[WHAT IS EXPECTED] Restate word for word the lines of the data below, from the first through the one that has "without phonons or".

╭─ SUPPLIED MATERIAL

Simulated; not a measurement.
{"formula": "Ba5CaTe6", "space_group": "C2/m", "property": "band gap", "method": {"name": "HSE06, without phonons or spin–orbit coupling, but for the values that name the coupling", "program": "dft", "known_error": "In our tests on 150 semiconductors to which it gave 1 to 4 eV, HSE06 missed the measured gap by 0.3 eV on average, and was up to about 1 eV too narrow in ionic ones."}, "notes": ["HSE06's band edges were sought on its k-mesh, at points where the ground state's bands lie at or near their edges, and where its own levels pointed to a narrower gap. So a place that symmetry doesn't fix is usually taken from those bands, and is only rough.", "The change that spin–orbit coupling makes to the gap is from HSE06 made self-consistent with it.", "In our tests on 16 gaps under 4 eV, HSE06 with the coupling was 0.2 eV narrower than measured on average, and it can be 1 eV narrower in an ionic crystal.", "Coordinates of k are in the reciprocal axes of the conventional cell."], "values": {"band_gap_eV": 2.27, "gap_type": "indirect", "valence_top_at": "Γ", "conduction_bottom_at": "zone-boundary point k = (0.5, 0.5, −0.5)", "least_direct_gap_eV": 2.69, "least_direct_gap_at": "near k = (0, 0.87, 0)", "band_gap_with_spin_orbit_eV": 1.98, "least_direct_gap_with_spin_orbit_eV": 2.47}, "structure": {"cell": {"a": 8.469, "b": 14.666, "c": 8.464, "beta": 109.54}, "sites": [["Ba", "2a", 0, 0, 0], ["Ba", "4g", 0, 0.3306, 0], ["Ba", "4h", 0, 0.1658, 0.5], ["Ca", "2d", 0, 0.5, 0.5], ["Te", "4i", 0.2625, 0, 0.7427], ["Te", "8j", 0.2396, 0.3404, 0.7407]], "relaxed_in": "r²SCAN+rVV10", "starting_structure": "a calculated one from the Alexandria database"}, "ground_state": {"method": "r²SCAN+rVV10", "program": "dft", "energy_above_hull_meV_per_atom": 24, "band_gap_eV": 1.88, "band_gap_with_spin_orbit_eV": 1.62, "magnetic_order": "none"}, "run_times": {"this_property": ["HSE06 single point with band energies, 2 runs (12 atoms): 20 s (8 k-points, bands at 1 k-point) and 49 s (3×3×3 k-mesh, bands at 5 k-points) on 16 vCPUs (AMD EPYC).", "HSE06+SOC single point with band energies (12 atoms, 8 k-points, bands at 1 k-point): 1.8 min on 32 vCPUs (AMD EPYC).", "Together these used 77 vCPU-minutes."]}}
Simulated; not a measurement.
{"formula": "Tl2YNpO6", "space_group": "Fm-3m", "property": "Mössbauer parameters", "of": {"nucleus": "237Np"}, "method": {"name": "r²SCAN", "program": "dft", "known_error": "In our tests its isomer shifts missed 6 measured ones by 6 mm/s on average, of a range of 92."}, "notes": ["The parameters are for atoms at rest. They are calculated with harder PAW data than usual. Velocities are for the γ ray of 59.54 keV.", "The isomer shift is against NpAl₂, from the density at the nucleus by a straight line that is fitted to the measured shifts of 6 sites. So few sites, of which only one is in a metal, make the known error itself unsure. The one of Np(VI) was missed by 16 mm/s when it was left out of the fit.", "The values leave out spin–orbit coupling.", "The remaining notes are on the crystal's structure and ground state.", "The ground state's two gaps alone don't show whether spin–orbit coupling has inverted the bands.", "Where empty 5f levels set the gap, that in r²SCAN can be far narrower than a hybrid functional's, and we haven't tested it against measurement.", "With spin–orbit coupling a gap in r²SCAN is usually too narrow, unless the bands are inverted, so it needn't be nearer the real one than the gap without."], "values": {"sites": {"Np": {"isomer_shift_mm_per_s": -83, "quadrupole_coupling_mm_per_s": 0}}}, "structure": {"cell": {"a": 8.594}, "sites": [["Tl", "8c", 0.25, 0.25, 0.25], ["Y", "4a", 0, 0, 0], ["Np", "4b", 0.5, 0.5, 0.5], ["O", "24e", 0.2646, 0, 0]], "relaxed_in": "r²SCAN", "starting_structure": "a calculated one from the Alexandria database"}, "ground_state": {"method": "r²SCAN", "program": "dft", "energy_above_hull_meV_per_atom": 86, "magnetic_order": "none"}, "run_times": {"this_property": ["r²SCAN single point with electric field gradients (10 atoms, 6×6×6 k-mesh, 800 eV cutoff): 14 s on 4 vCPUs (Intel Xeon)."]}}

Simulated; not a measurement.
{"formula": "Eu", "space_group": "Cmme", "property": "sound speeds, the Debye temperature, and rough estimates of the thermal conductivity", "method": {"name": "Christoffel's equation for sound, starting from the crystal as relaxed in r²SCAN+D4", "program": "dft", "run_in": "r²SCAN+D4", "by_quantity": ["Debye temperature, longitudinal speed of sound, transverse speed of sound: r²SCAN+D4, from the elastic constants"], "in_general": "The elastic constants, from strained cells in the ground state's own method, give the speeds and the Debye temperature. Cahill's model gives the conductivity of a glass, and Slack's formula a rough one for the crystal, with no scattering calculated and the anharmonicity guessed from Poisson's ratio. In our test on 51 measured crystals, with r²SCAN's elastic constants, Slack's was typically off by a factor of 2.6, either way. The ground state's own program gives the stresses. Our own scripts fit the elastic constants to them, and apply the published formulas."}, "values": {"longitudinal_sound_speed_of_a_polycrystal_in_km/s": 2.21, "shear_sound_speed_of_a_polycrystal_in_km/s": 1.29, "Debye_mean_of_the_sound_speeds_in_km/s": 1.39, "highest_sound_speed_in_any_direction_in_km/s": 2.56, "lowest_sound_speed_in_any_direction_in_km/s": 0.82, "acoustic_impedance_of_a_polycrystal_in_MRayl": 13.0, "Debye_temperature_from_the_elastic_constants_in_K": 118, "least_lattice_thermal_conductivity_at_300_K_by_Cahill's_model_in_W/(m_K)": 0.22, "lattice_thermal_conductivity_at_300_K_by_Slack's_formula_in_W/(m_K)": null}, "structure": {"cell": {"a": 4.561, "b": 6.129, "c": 6.108}, "sites": [["Eu", "4g", 0, 0.25, 0.2348]], "relaxed_in": "r²SCAN+D4", "starting_structure": "a measured one from the Crystallography Open Database"}, "notes_on_the_results": {"notes": ["Sound, from the elastic constants by the DFT code's r²SCAN+D4: in a polycrystal 2.21 km/s lengthwise and 1.29 in shear, from a bulk modulus of 15.6 GPa, a shear modulus of 9.9 GPa and a density of 5.91 g/cm³. Its acoustic impedance is 13.0 MRayl.", "The three waves' speeds in km/s are 1.78, 1.75 and 1.69 along a; 2.34, 1.69 and 1.02 along b; 2.38, 1.75 and 1.02 along c. Over all directions they range from 0.82 to 2.56.", "Debye temperature: 118 K, from a mean speed of 1.39 km/s, which is over the single crystal's directions and weights the slowest waves most.", "Cahill's model gives 0.22 W/(m K) at 300 K for the conductivity that its lattice would have as a glass, which is roughly the least that it could have.", "In r²SCAN+D4 it is a metal, whose electrons carry and scatter heat, so Slack's estimate is left out.", "A scan of these strained cells with the program dftd4 found no sharp step in D4."]}, "run_times": {"this_calculation": ["r²SCAN+D4 relaxation in a fixed cell for the elastic constants, 7 runs (4 atoms, 2,166 k-points, spin-polarised): from 89 s (1 step) to 6.7 min (5 steps) on 16 vCPUs, summing to 22 min.", "dftd4, D4 dispersion coefficients under strain (4 atoms): 2 s on 4 vCPUs (AMD EPYC).", "Together these used 5.8 vCPU-hours."]}}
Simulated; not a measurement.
{"formula": "Cs2BO2(OH)", "space_group": "Pnma", "property": "effective masses", "method": {"name": "r²SCAN without spin–orbit coupling or phonons, as the bare bands' conductivity masses, averaged over each edge's carriers at 300 K", "program": "The DFT code and BoltzTraP2 26.3.1", "known_error": "We have no test on bands as narrow as its holes', whose masses depend strongly on the functional, and whose real carriers often hop as small polarons, while in our tests the electrons' masses of 12 semiconductors were 8% off HSE06's."}, "notes": ["A carrier's mass is the harmonic mean over directions.", "The distance to the next band is the least at one k-point, among the states within 0.1 eV of the edge.", "The remaining notes are on the crystal's structure and ground state.", "The gap in r²SCAN is typically 20 to 30% too narrow, by our tests."], "structure": {"cell": {"a": 9.633, "b": 4.716, "c": 11.539}, "sites": [["Cs", "4c", 0.0707, 0.25, 0.1173], ["Cs", "4c", 0.1648, 0.25, 0.441], ["H", "4c", 0.4418, 0.25, 0.769], ["B", "4c", 0.1556, 0.25, 0.7575], ["O", "4c", 0.0295, 0.25, 0.6859], ["O", "4c", 0.1405, 0.25, 0.874], ["O", "4c", 0.2762, 0.25, 0.6972]], "relaxed_in": "r²SCAN", "starting_structure": "a guess, made by putting other elements into another crystal's structure, and relaxing or resizing it with learned potentials"}, "values": {"electron_mass_mₑ": 0.51, "electron_masses_by_direction_mₑ": {"along a": 0.44, "along b": 0.49, "along c": 0.65}, "electron_density_of_states_mass_mₑ": 0.5, "effective_density_of_conduction_states_at_300_K_per_cm3": 8.9e+18, "conduction_bottom_at": "Γ", "distance_to_the_next_conduction_band_eV": 0.3, "hole_mass_mₑ": 4.8, "hole_masses_by_direction_mₑ": {"along a": 2.1, "along c": 9.1, "along b": 18}, "hole_density_of_states_mass_mₑ": 6.3, "effective_density_of_valence_states_at_300_K_per_cm3": 4e+20, "valence_top_at": "Γ", "distance_to_the_next_valence_band_eV": 0.0}, "ground_state": {"method": "r²SCAN", "program": "dft", "energy_above_hull_meV_per_atom": 0, "magnetic_order": "none"}, "run_times": {"this_property": ["r²SCAN single point with band energies, 6 runs (28 atoms, 16 k-points): from 6 s (bands at 21 k-points) to 43 s (bands at 136 k-points) on 16 vCPUs, summing to 2.3 min.", "r²SCAN single point with band energies (28 atoms, 16 k-points, bands at 1 k-point): 23 s on 4 vCPUs (Intel Xeon).", "BoltzTraP2, band interpolation and Boltzmann transport (28 atoms, 7 bands, 350 irreducible k-points): 8 s on 4 vCPUs (AMD EPYC).", "Together these used 39 vCPU-minutes."]}}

╰─

[OUTPUT OF THE TASK]
Simulated; not a measurement.
{"formula": "Ba5CaTe6", "space_group": "C2/m", "property": "band gap", "method": {"name": "HSE06, without phonons or spin–orbit coupling, but for the values that name the coupling", "program": "dft", "known_error": "In our tests on 150 semiconductors to which it gave 1 to 4 eV, HSE06 missed the measured gap by 0.3 eV on average, and was up to about 1 eV too narrow in ionic ones."}, "notes": ["HSE06's band edges were sought on its k-mesh, at points where the ground state's bands lie at or near their edges, and where its own levels pointed to a narrower gap. So a place that symmetry doesn't fix is usually taken from those bands, and is only rough.", "The change that spin–orbit coupling makes to the gap is from HSE06 made self-consistent with it.", "In our tests on 16 gaps under 4 eV, HSE06 with the coupling was 0.2 eV narrower than measured on average, and it can be 1 eV narrower in an ionic crystal.", "Coordinates of k are in the reciprocal axes of the conventional cell."], "values": {"band_gap_eV": 2.27, "gap_type": "indirect", "valence_top_at": "Γ", "conduction_bottom_at": "zone-boundary point k = (0.5, 0.5, −0.5)", "least_direct_gap_eV": 2.69, "least_direct_gap_at": "near k = (0, 0.87, 0)", "band_gap_with_spin_orbit_eV": 1.98, "least_direct_gap_with_spin_orbit_eV": 2.47}, "structure": {"cell": {"a": 8.469, "b": 14.666, "c": 8.464, "beta": 109.54}, "sites": [["Ba", "2a", 0, 0, 0], ["Ba", "4g", 0, 0.3306, 0], ["Ba", "4h", 0, 0.1658, 0.5], ["Ca", "2d", 0, 0.5, 0.5], ["Te", "4i", 0.2625, 0, 0.7427], ["Te", "8j", 0.2396, 0.3404, 0.7407]], "relaxed_in": "r²SCAN+rVV10", "starting_structure": "a calculated one from the Alexandria database"}, "ground_state": {"method": "r²SCAN+rVV10", "program": "dft", "energy_above_hull_meV_per_atom": 24, "band_gap_eV": 1.88, "band_gap_with_spin_orbit_eV": 1.62, "magnetic_order": "none"}, "run_times": {"this_property": ["HSE06 single point with band energies, 2 runs (12 atoms): 20 s (8 k-points, bands at 1 k-point) and 49 s (3×3×3 k-mesh, bands at 5 k-points) on 16 vCPUs (AMD EPYC).", "HSE06+SOC single point with band energies (12 atoms, 8 k-points, bands at 1 k-point): 1.8 min on 32 vCPUs (AMD EPYC).", "Together these used 77 vCPU-minutes."]}}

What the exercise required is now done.